The "noisy" data I noticed before were situations where a meter_value seemed to oscillate between values. On the assumption that a meter reading should always increase, we can identify the ones that break this assumption:
library(data.table)
library(tidyverse)
library(lubridate)
# For a CSV this big, data.table::fread is *much* faster than read.csv
sensor_data <-
data.table::fread("Downloads/dataport_oct2015-mar2016_original.csv") %>%
# convert localminute to datetime (fread imports it as character)
mutate(localminute = lubridate::as_datetime(localminute)) %>%
# arrange each meter separately
group_by(dataid) %>%
arrange(localminute, .by_group = TRUE) %>%
mutate(interval_hr = (localminute - lag(localminute)) / lubridate::dhours(1),
meter_change = meter_value - lag(meter_value)) %>%
ungroup()
# Which have noisy data? (I'm assuming a negative change indicates an error)
noisy_readings <-
sensor_data %>%
filter(meter_change < -100) # Setting here to ignore small changes
# Full list of meters with at least one negative value change
noisy_meters <- unique(noisy_readings$dataid)
# ADDED 2018-05-28
# For each meter with noisy data, define a time window on either side of the noise.

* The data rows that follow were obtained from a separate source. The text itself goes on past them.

Computed values

Q: What does B3PW91 give for BSb (boron antimonide) (space group P42/mnm, tetragonal)?
A: The theoretical bandgap is 1.63 eV.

First-principles data

Crystal, Case, Method, Strain energy per atom [meV atom⁻¹], Uniaxial stress (tension positive) [GPa]
WC-type ZrTe, uniaxially strained by +1.5% along [1-100], PET-MAD-S 1.6 (machine-learned potential), 1.824, 1.520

Calculated properties

Compound, Symmetry, System, Theory, Electronic band gap from the Hammer–Hansen–Nørskov (RPBE) functional [eV]
Cu6 Na1 O18 Rh9, P31m, compare: mixture, RPBE, 0.00
Ir2PtGe7, I4/mmm, compare: mixture, RPBE, 0.00
Ac3 Ba1 Cu2 N4, Amm2, compare: mixture, RPBE, 0.00
Fe2P-type Pt2Ge, -, compare: structure, RPBE, 0.00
Computed values

| Compound | Space group | System | Method | Remark | Result | observed |
|---|---|---|---|---|---|---|
| ordered Hf0.75Zr0.25O2 | Amm2 | -0.75% equibiaxial strain in (010) | PET-OMAD-S (machine-learned potential) | - | average volume per atom 11 Å³/atom | - |
| CrLiO2 | C2/m | - | SCAN | - | maximum local spin moment 2.771 μB | CrLiO2 (R-3m): ordered moment = 2.68 μB (for Cr, give or take 0.13) |
| Zn13Fe | C2/m | +1.6% equibiaxial strain in (001), other strain components zero | DFT (PBEsol) | - | calculated bandgap 0.0 eV | - |
| AlInNSb | R3m | +2% equibiaxial strain in (0001) | DFT-LDA | - | D(E) averaged from about 0.2 eV below to about 0.2 eV above E_F 0.233 states/eV per atom; avg. in-plane stress (+ = tension) 2.398 GPa | - |
| ordered Sn0.25Ge0.5Si0.25 | Cm | uniaxial strain ε = -3% along [100] | PET-OMat-S (machine-learned potential) | - | E(ε) − E(0) 8.052 meV atom⁻¹; longitudinal stress in uniaxial tension (+) or compression (−) -3.307 GPa | - |
| Co2TiZrSi4 | Pm | - | DFT (PBEsol) | - | unit-cell parameter a 5.005 Å; unit-cell edge length b 3.756 Å; lattice parameter c 5.651 Å; ρ_calc 5.773 g cm⁻³; mean NN distance 2.398 Å; interaxial angle β in the conventional cell 90.90 degrees | - |
| Mg3BiPAs2 | P-6m2 | - | DFT (PBEsol) | without LO-TO splitting | maximum zone-center phonon frequency (no LO-TO splitting) 408 cm-1 | - |
| ordered NiGe0.5Si0.5 | Pmn21 | uniaxial strain ε = -1.2% along [100] | DFT (PBE) | - | maximum first-shell bond length around nickel 2.910 Å; average lateral strain 0.519 % | - |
DFT results

| formula | symmetry | system | theory | remark | formation energy [eV/atom] | measured |
|---|---|---|---|---|---|---|
| NbReP2 | Pmm2 | - | PET-OMAD-S (machine-learned potential) | - | -0.69 | - |
| BaSrMo2O6 | P4/mmm | - | r2SCAN meta-GGA | doubtful: it includes the strain energy of another functional's geometry | -2.65 | - |
| ZrTi2VSi2Ge2 | Pmm2 | (1+1) SL | r²SCAN+rVV10 | doubtful: it includes the strain energy of another functional's geometry | -0.43 | - |
| Pd2Cu2InSnBi2 | P3m1 | (2+2) SL | PET-MAD-S 1.6 (machine-learned potential) | - | -0.17 | - |
| AgAuYTlO4 | P-6m2 | (2+2) SL | DFT (PBEsol) | - | -1.37 | - |
| AgCuIn2S4 | I-4 | - | AM05 | - | -0.43 | - |
| K2TaNbO6 | R3m | - | DFT (PBE) | - | -2.62 | - |
| TaSnSe2S2 | Pm | (1+1) SL | PBE+D3(BJ) | - | -0.66 | - |
| CsSnClI2 | Pmmm | - | r2SCAN meta-GGA | doubtful: it includes the strain energy of another functional's geometry | -1.30 | - |
| ScInAlN3 | Cm | - | PET-OMat-S (machine-learned potential) | - | -1.02 | - |
| Hg2SiGeN4 | P3m1 | 1 + 1 superlattice | MACE-MPA-0 (machine-learned potential) | - | 0.38 | - |
| Ir2Ni2GeSi3 | Pm | - | DFT (PBE) | doubtful: it includes the strain energy of another functional's geometry | -0.51 | - |
| MoWSe2Te2 | P3m1 | 2 + 2 superlattice | optB88-vdW | doubtful: it includes the strain energy of another functional's geometry | -0.24 | - |
| Ta4MoWCo2 | P4/nmm | (2+2) SL | DFT-LDA | doubtful: it includes the strain energy of another functional's geometry | -0.07 | - |
| CoNiAsP | P-3m1 | 4 + 4 superlattice | SevenNet-0 (machine-learned potential) | - | -0.41 | - |
| rhombohedral BiAlO3 | R3c | - | r2SCAN meta-GGA | - | -2.34 | - |
| SnPbZrRuO6 | R3m | (2+2) SL | DFT-LDA | doubtful: it includes the strain energy of another functional's geometry | -2.07 | - |
| cubic Ag2O | Pn-3m | - | DFT (PBEsol) | - | -0.08 | formation enthalpy -31.05 kJ/mol (298.15 K) |
| K2AgP | Cmcm | - | PET-OMAD-S (machine-learned potential) | - | -0.34 | - |
| SiGeC6 | P-4m2 | (2+2) SL | PET-MAD-S 1.6 (machine-learned potential) | - | 0.62 | - |
| Pt2S2SeTe | Pm | - | LAK | doubtful: it includes the strain energy of another functional's geometry | -0.34 | - |
| MnSnNP | P3m1 | - | PET-OMat-S (machine-learned potential) | - | 0.08 | - |
| Sc2InN3 | P3m1 | - | DFT (PBE) | - | -1.10 | - |
| Sb2Se2Te | - | sheet | PET-MAD-S 1.6+D3(BJ) (machine-learned potential) | - | -0.18 | - |
| CsO | Immm | - | MACE-MPA-0+D3(BJ) (machine-learned potential) | - | -1.25 | formation enthalpy -497.87 kJ/mol for Cs2O2 (298.15 K) |
| Co2PdPtNi2 | P3m1 | 2 + 2 superlattice | r2SCAN meta-GGA | doubtful: it includes the strain energy of another functional's geometry | 0.04 | - |
| WN | P63/mmc | - | PET-OMat-S (machine-learned potential) | - | -0.28 | WN (δ, WC-type, P-6m2): formation enthalpy -24.5 kJ/mol, or -0.127 eV/atom (298 K) |
| CdZnSSe | R3m | - | DFT (PBEsol) | doubtful: it includes the strain energy of another functional's geometry | -0.60 | - |
| TaVCN | Pmn21 | (1+1) SL | revPBE | doubtful: it includes the strain energy of another functional's geometry | -0.59 | - |
| Ni4GaGeAl2 | P4/mmm | 1 + 1 superlattice | DFT-LDA | doubtful: it includes the strain energy of another functional's geometry | -0.48 | - |
| CsRbSe | P4/nmm | 1 + 1 superlattice | DFT (PBEsol) | - | -1.07 | - |
| Ti6AlInC2 | P4/mmm | (1+1) SL | PET-OMAD-S (machine-learned potential) | - | -0.64 | - |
Na2CuN in P4/mmm by r2SCAN (remark: doubtful: the cell and its end members may not have kept one structure) => mixing enthalpy with respect to Pm-3m Cu<sub>3</sub>N and Pm-3m Na<sub>3</sub>N -222.4 meV atom⁻¹
NaCu<sub>2</sub>N (sodium copper nitride) in P4/mmm by HSE06 (remark: doubtful: it includes the strain energy of another functional's geometry) => mixing enthalpy with respect to Pm-3m Cu<sub>3</sub>N and Pm-3m Na<sub>3</sub>N -178.9 meV atom⁻¹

DFT results

Crystal & Space group & Case & Functional & Remark & Result \\
\hline
(111)-oriented cubic AuSn$_{2}$ surface & #225 & 7.7 Å film & WC & - & DOS near E$_{F}$ (about ±0.2 eV) 0.446 states/eV per atom \\
KNa3Te2O6 & P-3 & - & PBEsol & - & enthalpy of formation -1.51 eV/atom \\
(001)-oriented cubic ReSTe surface & #216 & 5.0 Å film & PBEsol & - & surface energy 0.67 J/m2 \\
(010)-oriented orthorhombic PtPd$_{3}$Ni$_{2}$Si$_{3}$ surface & #38 & 5.3 Å film & PBEsol & - & surface energy 2.15 J/m2 \\
orthorhombic K$_{2}$AuSb & #63 & - & SCAN & doubtful: it includes the strain energy of another functional's geometry & enthalpy of formation -0.63 eV/atom \\
Au1 Cr1 S2 (11$\bar{2}$0) surface & R$\bar{3}$m & 5.3 Å thick film & PBE & - & largest on-site spin moment 3.050 μB \\
In3AlP4 & P3m1 & (11-20) surface, 6.1 Å film & HSE06@PBE & - & VBM depth below vacuum 5.97 eV \\
(100)-oriented tetragonal In$_{2}$AlSb$_{3}$ surface & #119 & 4.5 Å film & PBEsol & - & VBM depth below vacuum 4.86 eV \\
(11$\bar{2}$0)-oriented trigonal NiTeSe surface & #156 & 5.5 Å film & PBEsol & - & calculated VBM–CBM gap 0.00 eV \\
orthorhombic ordered Ga$_{0.75}$Al$_{0.25}$As & #38 & Ge dopant on an Al site (GeAl), 16.7% Ge & PBEsol & - & lattice parameter a 4.035 Å; b 8.059 Å; cell length c 11.41 Å; average nearest-neighbor distance at the 4-coordinate dopant site 2.475 Å; relative change in volume per atom 0.826 % \\
TiTaSi4 & F222 & (110) surface, 6.2 Å film & PBEsol & - & mean nearest-neighbour distance 2.441 Å; film thickness measured between the outermost atomic centers 5.553 Å; minimum nearest-neighbour distance 2.374 Å \\
(110)-oriented orthorhombic ordered Hf$_{0.5}$Ti$_{0.5}$O$_{2}$ surface & #26 & 10.7 Å film & LDA & - & conduction band minimum below the vacuum level 4.64 eV \\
r2SCAN predicts that YNiIn2 [Cmcm] has a bulk resistivity at room temperature of 23.0 μΩ-cm.

r²SCAN with spin–orbit coupling predicts that electrons in the conduction band of Ba2SrIn2As4 [C2/m, No. 12] (remark: The undoped crystal's own electrons and holes change the coefficient by 10 μV/K or more up to 10¹⁸ per cm³ at 600 K and up to 10¹⁹ at 900 K, and the second set's often at heavier doping and lower temperature too. Those values hang on the gap, and on giving electrons and holes the same relaxation time. r2SCAN usually makes a gap too narrow. HSE06 gives these bands a gap of 0.73 eV) has a S (300 K, doping 1e+18 cm⁻³) of -415 uV/K, a S (300 K, doping 1e+19 cm⁻³) of -234 uV/K, a S (300 K, doping 1e+20 cm⁻³) of -108 uV/K and a S (300 K, doping 1e+21 cm⁻³) of -13 uV/K.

# Window in seconds, so 60*60*24 is one day
noisy_ranges <-
noisy_readings %>%
group_by(dataid) %>%
summarize(min_range = min(localminute) - 60*60*24*3,
max_range = max(localminute) + 60*60*24*3)

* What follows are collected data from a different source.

Computed values

* La5In3 (P63/mcm): PBE theoretical density 6.310 g/cm3, mean nearest-neighbor separation 3.357 Å, cell parameter a 9.647 Å, cell parameter along the c axis 6.785 Å, average In-site bond length (11 nearest neighbors) 3.555 Å
* ordered CuIn0.5Ga0.5O2 (P-3m1): SevenNet-l3i5 (machine-learned potential) (remark: without LO-TO splitting) highest Γ-point phonon frequency 692 cm^-1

When Nb3Cr (P63/mmc) is calculated with hybrid DFT (HSE06), the average DOS within approximately ±0.4 eV of the Fermi level is 0.536 states/eV per atom and the energy difference ΔE with respect to the C2/m phase is 89.26 meV per atom.
When Hf3TaAl2C2 (P3m1, #156) is calculated with v2-sregTM, the average DOS within approximately ±0.4 eV of the Fermi level is 0.308 states/eV per atom.
We ran DFT (LDA) on lead metastannate (PbSnO3) (Fd-3m, #227) (external pressure of 2 GPa) and found that its average DOS within approximately ±0.4 eV of the Fermi level is 0.627 states/eV per atom.
When Au6Mn5 (Immm, #71) is calculated with DFT (PBEsol), the average DOS within approximately ±0.4 eV of the Fermi level is 0.560 states/eV per atom, the spin polarisation near the Fermi level is 1.56 % and the highest spin magnetic moment among all atomic sites is 3.744 μB.
We ran DFT (r2SCAN) on Ta2VPd9 (P4/mmm, #123) and found that its average DOS within approximately ±0.4 eV of the Fermi level is 0.696 states/eV per atom and its spin polarisation near the Fermi level is 45.75 %.
We ran BLYP on Ti4ZnRh (P4/nmm, #129) (external pressure of 16 GPa) and found that its average DOS within approximately ±0.4 eV of the Fermi level is 0.725 states/eV per atom.
When Ru4SiGe (Pmn21) is calculated with DFT (LDA), the average DOS within approximately ±0.4 eV of the Fermi level is 0.851 states/eV per atom.
We ran rev-vdW-DF2 on W3VS6Te2 (Imm2, #44) and found that its average DOS within approximately ±0.4 eV of the Fermi level is 0.318 states/eV per atom.
When Pt6CuSb (I4/mmm, #139) is calculated with rev-vdW-DF2, the average DOS within approximately ±0.4 eV of the Fermi level is 0.754 states/eV per atom.
When Ir5Ru7 (P3m1, #156) is calculated with DFT (r2SCAN), the average DOS within approximately ±0.4 eV of the Fermi level is 0.815 states/eV per atom.
When ordered PtSSe0.5Te0.5 (P2_1/m, #11) is calculated with rev-vdW-DF2, the average DOS within approximately ±0.4 eV of the Fermi level is 0.284 states/eV per atom.
When Co6GaAl5 (Cmmm, #65) ((001) plane strained biaxially by +1%, remaining dimensions unchanged) is calculated with hybrid DFT (HSE06), the average DOS within approximately ±0.4 eV of the Fermi level is 0.273 states/eV per atom, the E(ε) − E(0) is 3.304 meV per atom and the ⟨σ∥⟩ (tension positive) is 4.671 GPa.
We ran HSE12 on Mo2NbSnS8 (Amm2, #38) (-2.4% uniaxial strain parallel to [001]) and found that its average DOS within approximately ±0.4 eV of the Fermi level is 0.200 states/eV per atom.
We ran DFT (LDA) on SnGe5 (P2_1/m, #11) and found that its average DOS within approximately ±0.4 eV of the Fermi level is 0.074 states/eV per atom.
When MgLaPtIn3 (Pmma) is calculated with DFT (r2SCAN), the average DOS within approximately ±0.4 eV of the Fermi level is 0.328 states/eV per atom.
We ran DFT (PBEsol) on Sn6GeC5 (P3m1) and found that its average DOS within approximately ±0.4 eV of the Fermi level is 0.301 states/eV per atom.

# Join the time window to the original data frame, and only keep rows near noise.
noisy_context <-
sensor_data %>%
left_join(noisy_ranges) %>%
filter(localminute >= min_range,
localminute <= max_range)
# Plot all the examples of noise
ggplot(noisy_context, aes(localminute, meter_value, group = dataid, label = dataid)) +
geom_point(shape = 1, alpha = 0.1) +
geom_line(alpha = 0.3) +
geom_text(data = noisy_context %>% group_by(dataid) %>% top_n(1, localminute),
hjust = -0.3, size = 3) +
scale_y_continuous(labels = scales::comma) +
scale_x_datetime(date_breaks = "1 day", date_labels = "%b\n%d")
Interesting. It seems a subset of meters went through a period from Dec 8-13 (mostly) where the readings oscillated between a value that was consistent with trend and something roughly 10% higher.
One meter briefly had a similar issue two weeks later.